Dr Fernanda Helfer, from Griffith's School of Engineering
Dr Fernanda Helfer, from Griffith's School of Engineering

Griffith University’s Dr Fernanda Helfer is capitalising on a major national award to further her research into the viability of a renewable energy derived from the desalination process.

Dr Helfer, from the School of Engineering, is the recipient of a $47,000 AMP Foundation Tomorrow Maker Award and has joined Queensland University of Technology’s Professor Graeme Millar to lead a project studying the potential of Pressure-Retarded Osmosis (PRO) in Australia.

PRO technology comprises a semi-permeable membrane that separates water flows with different salt contents.Through osmosis, the less concentration solution flows to the high concentration side to equalise the osmotic pressure on both sides.

This creates a solution that, once depressurised via a turbine, produces a renewable electrical energy.

PRO-assisted desalination is considered a promising alternative for the desalination industry worldwide, reducing dependence on fossil fuels and allowing minimisation of environmental impacts caused by the discharge of concentrated brine into the sea.

Dr Helfer with her AMP Foundation Tomorrow Maker Award
Dr Helfer with her AMP Foundation Tomorrow Maker Award

Dr Helfer and Professor Millar plan to build a portable laboratory unit integrating PRO with Reverse Osmosis (RO) desalination.

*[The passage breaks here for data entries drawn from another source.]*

First-principles data

SevenNet-l3i5 (machine-learned potential) predicts that TiEuO₃Cl in C2/m has an energy of formation of -2.77 eV per atom.
HSE06 hybrid DFT predicts that the Ti-Ni-Al compound TiNiAl₆ in C2 has an energy of formation of -0.32 eV per atom.
SevenNet-0 (machine-learned potential) predicts that Hf2TaTe6 in C2/m (remark: doubtful: it includes the strain energy of another functional's geometry) has an energy of formation of -0.67 eV per atom.
DFT (PBEsol) gives Cd₄ZnMgS₂Se₄ in Cm an energy of formation of -0.71 eV per atom.
r2SCAN+rVV10 gives Ta7V6 in R-3m an energy of formation of -0.06 eV per atom.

It will be available for ongoing experiments and analysis.

“We are currently working on a joint research paper featuring several scenarios around the application of PRO-generated power in Australia,” says Dr Helfer.

“We are meeting in March to discuss the design and suppliers of components for the portable PRO unit. Hopefully, it will be built and operational by later this year.”

An important aspect of the project will be a study into the efficacy of using wastewater effluent and brine from desalination plants as a source of energy.

While scientists agree that technical and economic improvements are required to ensure the commercial viability and credibility of PRO membrane technology, Dr Helfer believes this new research will confirm its potential, particularly regarding environmental benefits.

“There is potential for this technology to be used in the mining industry, as it produces a lot of high salinity water which makes it problematic for beneficial use,” she says.

“The PRO process can be used to dilute this water and minimise the impact on the environment when it is disposed.

“PRO is also a potential source of energy for remote and island communities where freshwater is at a premium.”

Last year Dr Helfer co-authored a paper that identified Australia as ideal for the construction of PRO plants linked to desalination plants.